→ **Problem to solve**: In the entries below, find every line holding the string "hexagonal" and collect it.

****************

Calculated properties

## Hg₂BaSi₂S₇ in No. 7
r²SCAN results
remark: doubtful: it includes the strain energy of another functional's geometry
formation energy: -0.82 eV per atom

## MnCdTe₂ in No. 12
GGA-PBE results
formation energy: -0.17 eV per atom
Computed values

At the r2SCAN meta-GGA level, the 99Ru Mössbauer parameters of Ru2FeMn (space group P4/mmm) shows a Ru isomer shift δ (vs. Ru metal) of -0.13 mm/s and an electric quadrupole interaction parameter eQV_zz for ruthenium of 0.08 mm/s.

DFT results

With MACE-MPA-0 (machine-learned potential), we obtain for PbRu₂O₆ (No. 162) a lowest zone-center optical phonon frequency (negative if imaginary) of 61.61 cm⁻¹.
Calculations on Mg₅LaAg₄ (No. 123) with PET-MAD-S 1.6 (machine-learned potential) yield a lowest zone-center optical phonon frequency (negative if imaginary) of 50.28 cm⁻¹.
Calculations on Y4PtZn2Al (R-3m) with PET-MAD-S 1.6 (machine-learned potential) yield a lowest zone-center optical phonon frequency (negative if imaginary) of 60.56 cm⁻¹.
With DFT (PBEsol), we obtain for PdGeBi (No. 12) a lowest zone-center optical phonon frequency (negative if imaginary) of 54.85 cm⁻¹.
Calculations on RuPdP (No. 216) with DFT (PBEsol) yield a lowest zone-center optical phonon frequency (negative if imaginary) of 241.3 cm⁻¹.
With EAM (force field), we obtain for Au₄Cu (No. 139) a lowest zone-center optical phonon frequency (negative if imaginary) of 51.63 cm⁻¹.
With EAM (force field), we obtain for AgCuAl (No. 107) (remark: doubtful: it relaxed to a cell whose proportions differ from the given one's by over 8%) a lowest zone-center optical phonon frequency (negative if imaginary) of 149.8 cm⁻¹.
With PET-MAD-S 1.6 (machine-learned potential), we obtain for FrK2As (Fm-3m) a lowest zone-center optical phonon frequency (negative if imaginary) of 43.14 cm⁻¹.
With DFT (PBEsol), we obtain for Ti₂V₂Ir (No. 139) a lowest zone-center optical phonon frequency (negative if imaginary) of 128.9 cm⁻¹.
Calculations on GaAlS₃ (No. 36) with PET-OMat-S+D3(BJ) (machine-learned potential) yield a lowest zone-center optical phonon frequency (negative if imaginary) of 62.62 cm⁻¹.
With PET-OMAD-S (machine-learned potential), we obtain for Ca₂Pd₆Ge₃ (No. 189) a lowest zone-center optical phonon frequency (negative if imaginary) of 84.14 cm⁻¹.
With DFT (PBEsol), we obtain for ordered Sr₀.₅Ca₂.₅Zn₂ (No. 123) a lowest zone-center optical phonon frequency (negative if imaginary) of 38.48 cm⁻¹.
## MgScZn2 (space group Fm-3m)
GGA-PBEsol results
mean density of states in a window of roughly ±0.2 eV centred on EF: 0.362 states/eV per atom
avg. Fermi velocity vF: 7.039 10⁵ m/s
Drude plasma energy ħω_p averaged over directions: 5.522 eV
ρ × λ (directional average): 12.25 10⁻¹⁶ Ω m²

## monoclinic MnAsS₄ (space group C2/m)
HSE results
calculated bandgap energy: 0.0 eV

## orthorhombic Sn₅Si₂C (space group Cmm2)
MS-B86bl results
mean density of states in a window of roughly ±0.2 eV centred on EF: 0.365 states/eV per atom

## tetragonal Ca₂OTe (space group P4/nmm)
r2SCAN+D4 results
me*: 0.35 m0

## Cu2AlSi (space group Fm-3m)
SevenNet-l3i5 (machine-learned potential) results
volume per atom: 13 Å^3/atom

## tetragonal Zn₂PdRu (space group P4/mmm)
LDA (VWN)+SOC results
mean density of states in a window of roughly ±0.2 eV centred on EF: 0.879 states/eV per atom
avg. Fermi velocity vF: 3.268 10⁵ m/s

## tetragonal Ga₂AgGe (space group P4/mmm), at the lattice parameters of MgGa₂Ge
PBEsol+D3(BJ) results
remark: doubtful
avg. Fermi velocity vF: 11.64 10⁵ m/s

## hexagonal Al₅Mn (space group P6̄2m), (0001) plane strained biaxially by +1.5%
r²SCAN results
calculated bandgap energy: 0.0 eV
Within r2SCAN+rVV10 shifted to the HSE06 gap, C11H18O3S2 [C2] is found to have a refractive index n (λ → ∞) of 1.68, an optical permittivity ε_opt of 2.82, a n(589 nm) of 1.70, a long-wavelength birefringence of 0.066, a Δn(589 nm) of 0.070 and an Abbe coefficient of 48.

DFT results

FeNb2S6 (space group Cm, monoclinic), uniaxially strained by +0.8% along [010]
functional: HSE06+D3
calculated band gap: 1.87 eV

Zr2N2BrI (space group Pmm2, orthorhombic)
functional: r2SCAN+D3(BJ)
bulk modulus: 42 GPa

****************

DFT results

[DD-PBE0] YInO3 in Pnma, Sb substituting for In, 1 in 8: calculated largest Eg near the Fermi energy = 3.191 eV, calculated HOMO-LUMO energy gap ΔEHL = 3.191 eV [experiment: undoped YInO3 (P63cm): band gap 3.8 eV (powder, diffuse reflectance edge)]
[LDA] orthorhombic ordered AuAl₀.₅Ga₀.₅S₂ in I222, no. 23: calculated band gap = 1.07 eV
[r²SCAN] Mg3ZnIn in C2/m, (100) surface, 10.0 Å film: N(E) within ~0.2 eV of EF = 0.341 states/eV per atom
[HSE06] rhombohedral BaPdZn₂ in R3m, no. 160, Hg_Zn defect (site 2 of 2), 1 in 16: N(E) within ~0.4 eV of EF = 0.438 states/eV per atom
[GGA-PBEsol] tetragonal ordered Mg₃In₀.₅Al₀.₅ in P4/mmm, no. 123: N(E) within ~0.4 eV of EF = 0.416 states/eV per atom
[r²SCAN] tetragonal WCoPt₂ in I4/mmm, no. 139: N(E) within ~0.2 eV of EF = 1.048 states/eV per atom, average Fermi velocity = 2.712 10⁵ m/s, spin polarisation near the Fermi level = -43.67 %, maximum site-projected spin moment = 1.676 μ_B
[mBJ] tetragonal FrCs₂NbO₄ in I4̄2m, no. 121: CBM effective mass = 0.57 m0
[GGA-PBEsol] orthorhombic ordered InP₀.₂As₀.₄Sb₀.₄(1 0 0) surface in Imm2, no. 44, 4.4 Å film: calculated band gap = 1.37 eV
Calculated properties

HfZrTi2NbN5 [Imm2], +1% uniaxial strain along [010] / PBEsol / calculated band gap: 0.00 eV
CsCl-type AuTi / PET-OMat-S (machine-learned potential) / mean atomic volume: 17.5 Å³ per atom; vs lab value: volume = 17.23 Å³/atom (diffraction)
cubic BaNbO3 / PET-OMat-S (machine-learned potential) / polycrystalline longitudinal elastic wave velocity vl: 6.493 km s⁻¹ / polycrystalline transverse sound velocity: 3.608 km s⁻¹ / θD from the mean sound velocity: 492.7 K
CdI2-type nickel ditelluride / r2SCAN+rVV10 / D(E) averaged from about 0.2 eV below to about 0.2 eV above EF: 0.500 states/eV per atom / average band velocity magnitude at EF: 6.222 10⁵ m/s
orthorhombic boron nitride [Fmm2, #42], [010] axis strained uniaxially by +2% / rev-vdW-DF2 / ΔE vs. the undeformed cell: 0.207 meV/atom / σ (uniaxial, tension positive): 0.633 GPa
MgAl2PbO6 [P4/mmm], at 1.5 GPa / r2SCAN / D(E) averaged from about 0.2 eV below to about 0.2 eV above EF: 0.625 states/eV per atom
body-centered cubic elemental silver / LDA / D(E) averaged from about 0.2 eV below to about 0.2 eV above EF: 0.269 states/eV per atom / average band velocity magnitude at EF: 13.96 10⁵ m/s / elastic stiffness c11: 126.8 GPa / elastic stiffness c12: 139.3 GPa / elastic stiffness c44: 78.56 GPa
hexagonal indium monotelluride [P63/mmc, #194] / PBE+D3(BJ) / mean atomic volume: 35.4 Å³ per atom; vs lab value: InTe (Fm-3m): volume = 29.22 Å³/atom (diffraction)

****************

→ **Answer box**:
## hexagonal Al₅Mn (space group P6̄2m), (0001) plane strained biaxially by +1.5%
hexagonal indium monotelluride [P63/mmc, #194] / PBE+D3(BJ) / mean atomic volume: 35.4 Å³ per atom; vs lab value: InTe (Fm-3m): volume = 29.22 Å³/atom (diffraction)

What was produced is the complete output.